Enter Topsfield’s Abbey D’Agostino, a 24-year-old runner who is being celebrated around the world for her sportsmanship after a tumble during the 5,000-meter race this morning.
— NBC Olympics (@NBCOlympics) August 16, 2016
Here’s what happened: Another runner, Nikki Hamblin from New Zealand, tripped and fell as a swarm competitors jostled for positions. D’Agostino couldn’t get out of the way, so she went down, too. But instead of cursing Hamblin for knocking her over, or trying to move along and get back in the race, D’Agostino helped her co-competitor up off the ground and encouraged her to keep going.
“Get up, get up! We have to finish!” D’Agostino said, according to ESPN. “This is the Olympic Games. We have to finish this.'”
Both went on to run through their injuries and finish the race. Then they embraced.
“That girl was the Olympic spirit right there,” Hamblin told reporters after the race. “I am so impressed and inspired by that.”
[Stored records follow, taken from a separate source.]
DFT results

FeO<sub>3</sub>Sc [P4mm] was studied in rSCAN, where its net magnetic moment equals 0.00 μB per atom.
Within MS-PBEl, Fe<sub>3</sub>In [P6<sub>3</sub>/mmc] is found to have a net magnetic moment of 1.87 μB per atom.
Within DFT-PBEsol, Ag<sub>3</sub>Co<sub>3</sub>Mo<sub>2</sub> [Amm2] (-3% uniaxial strain along [010]) is found to have a net magnetic moment of 0.01 μB per atom.
InMn<sub>2</sub> [Cmcm] was studied in DFT-HSE06 (remark: not the ground state; doubtful: it relaxed to a cell whose proportions differ from the given one's by over 8%), where its net magnetic moment equals 2.79 μB per atom.
B<sub>8</sub>MnRe [P2/m] (on the lattice of MnFeB8) was studied in DFT (LDA), where its net magnetic moment equals 0.04 μB per atom.
Within DFT-PBEsol, WCo3 [R-3m] (on the lattice of NbCo3) is found to have a net magnetic moment of 0.19 μB per atom.
Within DFT-HSE06, Co<sub>3</sub>Pd [Pmmn] is found to have a net magnetic moment of 1.59 μB per atom.
Within DFT-HSE06, NiO<sub>6</sub>Sr<sub>2</sub>Ta [Fm-3m] (spins ferromagnetic) is found to have a net magnetic moment of 0.10 μB per atom.
MnPd<sub>8</sub> [I4/mmm] (spins ferromagnetic) was studied in DFT-HSE06, where its net magnetic moment equals 0.82 μB per atom.
Within vdW-DF-cx, InMn<sub>2</sub>Pd<sub>4</sub>Sn [R-3m] (spins alternating (10-10) planes) is found to have a net magnetic moment of 0.00 μB per atom.
Ag<sub>2</sub>EuSi<sub>2</sub> [I4/mmm] (+0.8% biaxial strain in the (110) plane) was studied in DFT-r2SCAN, where its net magnetic moment equals 1.36 μB per atom.
Within GAM, Mn<sub>5</sub>Te<sub>4</sub> [I4/m] (spins ferromagnetic) is found to have a net magnetic moment of 2.50 μB per atom.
formula; space group; case; method; remark; result; measured
cubic Be2CoMn; Fm-3m, cubic; -; LDA; -; "electronic density of states near the Fermi level (within about 0.4 eV) 0.484 states/eV per atom; spin polarisation near the Fermi level -28.86 %; maximum spin magnetic moment on a single atom 2.346 μ_B"; -
MnO3Ti-II; -; neutral Mn vacancy, cell size N_atoms = 40; PBE; -; "mean outward relaxation of the nearest neighbours around the defect 0.149 angstrom; maximum host-atom displacement 0.238 angstrom"; -
orthorhombic O5Ta2; Pmmn, orthorhombic; -; PBE; -; average volume per atom 14.2 Å^3/atom; O5Ta2 (Pmmm): volume = 12.73 Å³/atom (diffraction)
2H-GaSb; -; (10-10) face, 7.5 Å thick film; WC; -; ionization energy 4.60 eV; GaSb (F-43m): ionisation energy = 4.8 eV (photoemission threshold)
trigonal HgMnSeTe; P3m1, trigonal; (11-20) face, 8.8 Å thick film; HSE06; "not the ground state; doubtful: this k-mesh is coarse for a metal"; ionization energy 5.53 eV; -
rhombohedral C4Fe3Os; R3, rhombohedral; -; vdW-DF-cx; -; calculated band gap 0.18 eV; -
HfN; P63/mmc; (10-10) surface, 5.4 Å film; LDA; -; electronic density of states near the Fermi level (within about 0.2 eV) 0.308 states/eV per atom; -
orthorhombic Al2As2GaN; Imm2, orthorhombic; (100) face, 7.6 Å thick film; PBE; -; ionization energy 5.20 eV; -
MoTe2; -; ultrathin sheet; PBEsol; -; ionization energy 4.93 eV; -
triclinic Ge2Si; P-1, triclinic; B at the Ge position (site 3 of 4), 1-in-16 replacement; optB88-vdW; -; "calculated width of the largest electronic gap close to EF 0.347 eV; calculated HOMO-LUMO energy gap ΔEHL 0.000 eV"; -
orthorhombic CrMoO12W2; Pmm2, orthorhombic; -; MACE-MPA-0 (machine-learned potential); -; average volume per atom 14.2 Å^3/atom; -
trigonal C2SiTi; P3m1, trigonal; (11-20) face, 4.9 Å thick film; PBEsol; -; E_vac − E_CBM 3.87 eV; -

DFT results

Q: What does MACE-MPA-0 (machine-learned potential) give for CsInCdBr6 in P312, #149?
A: The arithmetic mean of the Voigt and Reuss shear moduli is 5.25 GPa, the Hill-averaged Young's modulus is 13.80 GPa, the elastic modulus C11 is 23.35 GPa, the elastic modulus C12 is 10.55 GPa, the elastic modulus C13 is 7.23 GPa and the elastic modulus C33 is 17.02 GPa.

D’Agostino, who finished last just behind Hamblin and was wheeled away in a wheelchair, won an appeal of the results of the race and will advance to the 5k finals.
Here is what Nikki Hamblin had to say about Abbey D’Agostino after their collision in today’s Olympic 5,000m heat. pic.twitter.com/HxTFsKkcZy
— Jonathan Gault (@jgault13) August 16, 2016
Earlier this month, after she qualified to compete in the Olympics, D’Agostino told the Salem News what it meant to her to be part of the Games.
“I’m very excited to be going to Rio,” she said. “It’s such a huge privilege to have a spot on the Olympic team. Everybody knows about the Olympics, and it means so much to me to be an athletic ambassador to the world and a role model.”